It’s been eight months since the arrival of the General Data Protection Regulation (GDPR) and, while the sense of urgency has somewhat settled, businesses like yours need to make sure they’re taking action to comply.
Unfortunately, there’s an alarming amount of businesses burying heads in sand and hoping it all goes away, with recent research showing that 70% of companies are still not fully compliant. With the rise of so-called GDPR bounty hunters and the flurry of Data Protection Act (DPA) fines handed out at the end of 2018, your business can’t afford to be complacent – these are signs of things to come with GDPR enforcement and risks.
The rise of GDPR bounty hunters
The introduction of GDPR didn’t stop big companies from experiencing cyber-attacks in 2018. In fact, British Airways, Marriott and Quora all fell victim to cyber-crime last year. You must keep reviewing your cyber-security to make sure your data is safe in 2019 and beyond.
On top of this, you need to know that GDPR has given rise to a new breed of cyber-criminal: the GDPR bounty hunter. These hackers steal personal data from businesses and then blackmail them with the threat of reporting the breach to the Information Commissioner’s Office (ICO) unless a ransom is paid.
ICO has upped its DPA enforcement (and GDPR will follow)

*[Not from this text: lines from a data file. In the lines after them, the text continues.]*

Simulation summary

Compound	Symmetry	Theory	Remark	ΔE_f [eV atom⁻¹]
Ta2VFe3	P63/mmc, #194	DFT (r2SCAN)	doubtful	-0.11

{"formula": "monoclinic terbium oxide hydroxide(0 0 1) surface", "case": "atoms: as cut, against: GaAs", "xc": "r2SCAN+rVV10", "remark": "4f levels left out", "semilocal ionisation potential IP = E_vac − EV [eV]": 7.92, "semilocal EA [eV]": 3.44}
{"formula": "CaVSiO5", "sg": "No. 14", "case": "neutral Si vacancy", "xc": "r2SCAN+U", "change in total supercell magnetisation on introducing a vacancy [μ_B]": 0.00}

Simulation summary

When the (100) surface of NbIr8 [I4/mmm] (8.2 Å film) is calculated with r2SCAN, the DOS near EF (about ±0.2 eV) is 1.089 states/eV per atom.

Ag8GeS6 in Pna21 | HSE06 hybrid DFT | formation energy: -0.24 eV per atom; vs lab value: formation enthalpy = -287.9 kJ/mol (powder, 298 K, EMF with Ag4RbI5 solid electrolyte)
Hg2CdS3 in Cmc21, #36 | r2SCAN+rVV10 | formation energy: -0.39 eV per atom
BaAgSn3 in I4mm, #107 | r2SCAN+rVV10 | formation energy: -0.47 eV per atom
ordered Ta1.5Nb0.5Ru in Cmmm, #65 | r2SCAN meta-GGA | formation energy: -0.36 eV per atom
Sr2Au3Bi in Fmmm, #69 | r2SCAN meta-GGA | formation energy: -0.79 eV per atom
NaInSe2 in R-3m | r2SCAN+rVV10 | formation energy: -1.01 eV per atom
Bi4MgTe7 in P-3m1 | r2SCAN+rVV10 | formation energy: -0.39 eV per atom
Li2InAlS4 in I-4, #82 | r2SCAN+rVV10 | formation energy: -1.30 eV per atom
N2SeS2O2 in C2/c | r2SCAN+rVV10 | formation energy: -0.11 eV per atom
AgCd7Sn8Sb8As8 in P1, #1 | r2SCAN+rVV10 | formation energy: -0.08 eV per atom
CsYZnTe3 in Cmcm, #63 | r2SCAN+rVV10 | formation energy: -1.31 eV per atom
FeGaO4 in P21/c | r2SCAN meta-GGA | formation energy: -1.49 eV per atom
SmAuCd in P-62m | r2SCAN meta-GGA | formation energy: -0.74 eV per atom
KZr4Te8 in R-3m, #166 | r2SCAN+rVV10 | formation energy: -1.09 eV per atom
SrBiVO5 in P-1 | r2SCAN+U | formation energy: -2.49 eV per atom
AlB2-type calcium disilicide | r2SCAN meta-GGA | formation energy: -0.34 eV per atom; vs lab value: CaSi2 (C12, R-3m): formation enthalpy = -151 kJ/mol (298 K)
Task: estimate the PBE result for TaTlCl₆ [F4̄3m].
Answer: crystallographic density Dx 3.70 g/cm^3, decomposition energy ΔEd (compound minus competing phases) 9 meV per atom and cohesive energy (E_coh) 3.69 eV per atom

Task: estimate the r2SCAN result for Ag₃SbS₄ [P3₁21].
Answer: net spin moment 0.00 μ_B/atom

Q: What does DD-RSH-CAM with spin-orbit coupling give for AcLiTeF₂ [R3̄m]?
A: The calculated E_gap is 4.29 eV.

Task: estimate the r2SCAN result for BeLiSb [P6₃mc].
Answer: calculated minimum direct energy gap 1.51 eV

With DFT-LDA, we obtain for the (100) face of Sn4GeTe5 in #79 (14.7 Å film) an E_vac − E_VBM of 4.68 eV.
Calculations on the (100) surface of CaTaNO2 in I4/mcm (5.4 Å film) with r²SCAN yield an E_vac − E_VBM of 5.23 eV.
With GGA-PBEsol, we obtain for the (010) face of cadmium tin zinc oxide CdSnZnO3 in #11 (4.4 Å film) an E_vac − E_VBM of 5.47 eV.
With HSE, we obtain for the (010) face of scandium gallium nitride Sc3Ga2N5 in #71 (6.7 Å film) an E_vac − E_VBM of 4.57 eV.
Calculated properties

When a Ga atom (bonded to 4 O at 1.82 to 1.88 Å) (the lower in coupling of 2 such) in non-crystalline InGaZnO4 formed by cooling at 3 kelvin per picosecond (defect-free, quenched sample 8) is calculated with LAK on r2SCAN geometries (remark: such values missed their lab check; a learned potential made the glass), the quadrupole coupling C_Q of ⁷¹Ga is -15.2 MHz.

In2Au2Sn (space group P21/m) by HISS+SOC => electronic density of states near the Fermi level (within about 0.2 eV) 0.267 states/eV per atom
Zr5RuFe4 (space group P4/mmm), (101) surface, 9.3 Å film by HSE06 => total magnetic moment per atom 0.51 μB/atom
K2Sb2STe2Se (space group P1) by revM06 => calculated band gap E_g 2.97 eV
Hf2ZrTiSe8 (space group P3m1), neutral Se vacancy (site 4 of 8), 36-atom cell by optB88-vdW => calculated HOMO-LUMO energy gap ΔE_HL 0.000 eV
Hf5Zr2N2 (space group C2/m), (010) surface, 8.8 Å film by r²SCAN+SOC => WF 3.46 eV
Y3Si4 (space group Cmcm) by MS1 => electronic density of states near the Fermi level (within about 0.4 eV) 0.338 states/eV per atom
D03 Fe3Ga, zirconium at the iron position (Zr(Fe)) (next to 8 Fe), substituted fraction x = 1/24 by PBEsol+DMFT => largest persistent d-electron local moment in the paramagnet 2.379 μ_B, max. d-shell μ_inst 2.651 μ_B
Ba2SrSn2Sb4 (space group C2/m), (010) slab, d_slab = 10.7 Å by HSE06 => calculated band gap E_g 0.32 eV
Ca2Pt3CuAl4 (space group P-4m2), neutral Ca-on-Pt antisite (4-fold site), 30-atom cell by MS-PBEl => electronic density of states near the Fermi level (within about 0.4 eV) 0.476 states/eV per atom
La2OS2 (space group Cmc21), (010) slab, d_slab = 15.3 Å by HSE06 => E_vac − E_VBM 5.27 eV
Sc3SnN2 (space group P63/mmc), carbon at the nitrogen position (C(N)), substituted fraction x = 1/12 by HSEsol => electronic density of states near the Fermi level (within about 0.4 eV) 0.203 states/eV per atom
Sr2ZnGeN (space group P21/m) by PET-OMat-S (machine-learned potential) => lowest zone-centre optic mode frequency (negative when imaginary) 54.05 cm-1
CdZnO2 (space group Cmc21), (110) slab, d_slab = 9.1 Å by HSE06 (remark: doubtful: the cells may differ in a second way, such as a distortion that only some of them made, so their differences needn't come from the stated change) => E_vac − E_CBM 4.54 eV
Ti2WMoS8 (space group Pmm2), neutral sulfur-site vacancy (V(S)) (next to 2 Ti and 1 W), 24-site supercell, all Δμ = 0 relative to the elemental phases by PET-MAD-S 1.6 (machine-learned potential) (remark: doubtful: it includes the strain energy of another functional's geometry) => defect formation enthalpy ΔH_f 2.30 eV
KLi2Sb (space group Pmmn) by MACE-MPA-0 (machine-learned potential) => θ_D^el 228.0 K
FrCuO (space group Cmcm) by MS0 => harmonic average of the effective mass of holes over crystal directions 0.840 m0
Ti2RuRh (space group Fm-3m), neutral hydrogen interstitial defect (H(i)), 32-site supercell, all Δμ = 0 relative to the elemental phases by PBEsol => defect formation enthalpy ΔH_f 0.11 eV
Ru5Pt (space group P-62m), neutral Ru vacancy (next to 3 Pt and 9 Ru), 36-atom cell, Ru-rich by HSE06 (remark: doubtful: it includes the strain energy of another functional's geometry) => defect formation enthalpy ΔH_f 2.70 eV
SrHN (space group I4mm), (110) slab, d_slab = 10.6 Å by HSE06 => calculated minimum direct band gap 1.879 eV
BaSr2Fe2SnO9 (space group P-3m1) by rMS-RPBEl => calculated band gap E_g 0.00 eV
CuBiIn4Se8 (space group R3m) by r2SCAN => lattice constant a 8.071 angstrom, c-axis length 19.69 angstrom
BaRuCoO5 (space group C2/c), (110) surface, 10.4 Å film by HSE06 (remark: doubtful: this k-mesh is coarse for a metal) => E_vac − E_CBM 3.51 eV
ScAu4 (space group I4/m), (001) surface, 4.0 Å film by HSE06 => WF 4.41 eV
germanium diselenide (space group Fdd2) by DD-RSH-CAM => calculated width of the largest electronic gap close to E_F 2.997 eV, calculated HOMO-LUMO energy gap ΔE_HL 2.997 eV; vs expt.: GeSe2 (amorphous): optical gap = 2.18 eV (298 K, Tauc gap)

There wasn’t a huge amount of GDPR enforcement in 2018, but ICO’s increased DPA action last year is a clear indicator that GDPR is going to get serious in 2019. The European Data Protection Supervisor, Giovanni Buttarelli, recently told Reuters to expect the first fines soon and that those likely to be sanctioned will come from all around the EU, including a number of public bodies.
Saying that, the first GDPR action has been taken, with AggregateIQ Data Services Ltd (a digital marketing firm linked to the Cambridge Analytica scandal) ordered to perform an audit or face the maximum fine.
Many large UK companies also faced huge fines for DPA data breaches prior to GDPR coming into force (including nuisance calls and unsolicited marketing emails), with Facebook and Equifax fined the maximum DPA penalty:
Facebook was fined £500,000 for its role in the Cambridge Analytica scandal, where a political consulting firm gained access to 87 million Facebook users’ personal data.
Uber was fined £385,000 for a 2016 data breach that resulted in up to 2.7 million UK customers having their personal data exposed.
Equifax was fined £500,000 for a 2017 cyber-attack in which the sensitive financial data of US and potentially UK customers was stolen.
BT was fined £77,000 for sending roughly five million marketing emails to customers from whom BT had not properly gained consent.
And ICO has already shown that it’s not taking any nonsense in 2019, having fined SCL Elections (Cambridge Analytica’s parent company) £15,000 for ignoring a data request.